Copy each line from the records below in which the word "highest" is found.

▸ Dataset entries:
--------
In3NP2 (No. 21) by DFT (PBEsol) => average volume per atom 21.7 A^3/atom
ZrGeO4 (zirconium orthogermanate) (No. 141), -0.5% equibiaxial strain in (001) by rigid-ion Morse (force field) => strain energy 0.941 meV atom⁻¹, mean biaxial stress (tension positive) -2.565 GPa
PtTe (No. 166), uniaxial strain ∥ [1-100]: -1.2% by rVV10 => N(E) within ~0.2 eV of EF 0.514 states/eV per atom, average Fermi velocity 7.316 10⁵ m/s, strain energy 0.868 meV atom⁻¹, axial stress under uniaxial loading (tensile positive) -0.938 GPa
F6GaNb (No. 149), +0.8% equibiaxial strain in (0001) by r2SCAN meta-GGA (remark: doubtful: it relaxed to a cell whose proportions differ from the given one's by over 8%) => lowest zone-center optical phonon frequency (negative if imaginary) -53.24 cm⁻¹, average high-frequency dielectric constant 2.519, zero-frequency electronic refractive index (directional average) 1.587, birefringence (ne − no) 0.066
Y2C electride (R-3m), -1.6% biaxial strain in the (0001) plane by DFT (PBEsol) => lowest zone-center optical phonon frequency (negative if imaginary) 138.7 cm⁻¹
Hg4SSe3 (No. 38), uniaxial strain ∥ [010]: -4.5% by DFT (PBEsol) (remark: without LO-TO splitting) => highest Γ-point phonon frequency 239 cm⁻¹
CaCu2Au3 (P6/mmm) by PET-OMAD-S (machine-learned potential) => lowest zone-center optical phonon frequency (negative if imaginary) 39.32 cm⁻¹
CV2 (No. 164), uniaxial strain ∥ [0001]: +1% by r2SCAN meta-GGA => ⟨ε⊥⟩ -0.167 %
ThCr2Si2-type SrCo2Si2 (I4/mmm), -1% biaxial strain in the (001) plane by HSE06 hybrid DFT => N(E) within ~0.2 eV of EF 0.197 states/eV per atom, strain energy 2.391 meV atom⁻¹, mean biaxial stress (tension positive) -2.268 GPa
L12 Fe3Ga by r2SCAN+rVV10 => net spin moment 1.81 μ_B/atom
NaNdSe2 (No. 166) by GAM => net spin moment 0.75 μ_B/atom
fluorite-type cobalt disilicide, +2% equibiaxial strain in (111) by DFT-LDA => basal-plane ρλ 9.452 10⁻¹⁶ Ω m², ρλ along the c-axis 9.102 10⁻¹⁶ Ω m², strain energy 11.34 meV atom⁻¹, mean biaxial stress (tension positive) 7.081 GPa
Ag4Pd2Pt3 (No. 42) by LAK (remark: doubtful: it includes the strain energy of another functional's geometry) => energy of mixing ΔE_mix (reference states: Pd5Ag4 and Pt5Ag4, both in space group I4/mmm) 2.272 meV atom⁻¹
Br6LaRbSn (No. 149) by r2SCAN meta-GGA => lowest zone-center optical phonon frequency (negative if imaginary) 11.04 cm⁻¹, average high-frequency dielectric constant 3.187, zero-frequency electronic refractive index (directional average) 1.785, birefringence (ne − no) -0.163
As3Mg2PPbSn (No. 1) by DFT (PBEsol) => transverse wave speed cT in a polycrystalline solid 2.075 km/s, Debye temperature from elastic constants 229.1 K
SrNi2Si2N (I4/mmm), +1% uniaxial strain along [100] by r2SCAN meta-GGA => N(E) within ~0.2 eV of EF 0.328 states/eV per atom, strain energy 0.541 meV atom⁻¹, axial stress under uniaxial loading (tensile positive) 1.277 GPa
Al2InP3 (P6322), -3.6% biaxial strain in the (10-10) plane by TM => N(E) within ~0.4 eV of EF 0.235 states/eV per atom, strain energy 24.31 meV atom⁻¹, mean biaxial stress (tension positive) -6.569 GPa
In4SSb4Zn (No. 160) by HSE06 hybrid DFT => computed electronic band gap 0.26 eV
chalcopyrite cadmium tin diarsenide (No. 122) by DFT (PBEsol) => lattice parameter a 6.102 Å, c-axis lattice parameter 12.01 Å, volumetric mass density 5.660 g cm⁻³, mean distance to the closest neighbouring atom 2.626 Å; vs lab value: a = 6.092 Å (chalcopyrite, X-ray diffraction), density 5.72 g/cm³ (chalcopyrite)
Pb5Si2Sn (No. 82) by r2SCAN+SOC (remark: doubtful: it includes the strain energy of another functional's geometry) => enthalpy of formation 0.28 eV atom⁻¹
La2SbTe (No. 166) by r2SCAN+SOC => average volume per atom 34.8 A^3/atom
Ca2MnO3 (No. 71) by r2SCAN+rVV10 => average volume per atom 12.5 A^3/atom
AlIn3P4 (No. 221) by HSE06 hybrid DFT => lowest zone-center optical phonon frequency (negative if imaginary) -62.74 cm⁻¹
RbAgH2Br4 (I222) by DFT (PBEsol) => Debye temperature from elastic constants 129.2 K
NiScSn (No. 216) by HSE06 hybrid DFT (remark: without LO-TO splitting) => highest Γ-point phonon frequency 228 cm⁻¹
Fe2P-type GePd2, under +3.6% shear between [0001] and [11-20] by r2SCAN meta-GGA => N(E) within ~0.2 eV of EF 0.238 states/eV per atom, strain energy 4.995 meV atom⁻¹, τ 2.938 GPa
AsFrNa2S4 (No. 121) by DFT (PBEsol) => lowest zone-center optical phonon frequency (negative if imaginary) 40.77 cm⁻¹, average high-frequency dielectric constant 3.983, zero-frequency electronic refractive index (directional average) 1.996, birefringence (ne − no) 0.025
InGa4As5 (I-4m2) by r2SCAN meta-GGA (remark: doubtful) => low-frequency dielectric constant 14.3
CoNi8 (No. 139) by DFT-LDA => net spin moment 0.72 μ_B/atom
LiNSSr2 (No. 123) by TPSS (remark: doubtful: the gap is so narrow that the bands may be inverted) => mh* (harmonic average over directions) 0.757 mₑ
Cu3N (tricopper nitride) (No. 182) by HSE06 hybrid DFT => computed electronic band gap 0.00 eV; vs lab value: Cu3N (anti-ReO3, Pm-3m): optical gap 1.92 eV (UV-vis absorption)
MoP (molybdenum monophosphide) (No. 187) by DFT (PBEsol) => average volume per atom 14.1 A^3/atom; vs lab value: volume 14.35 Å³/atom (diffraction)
--------
▸ Task solution:
Hg4SSe3 (No. 38), uniaxial strain ∥ [010]: -4.5% by DFT (PBEsol) (remark: without LO-TO splitting) => highest Γ-point phonon frequency 239 cm⁻¹
NiScSn (No. 216) by HSE06 hybrid DFT (remark: without LO-TO splitting) => highest Γ-point phonon frequency 228 cm⁻¹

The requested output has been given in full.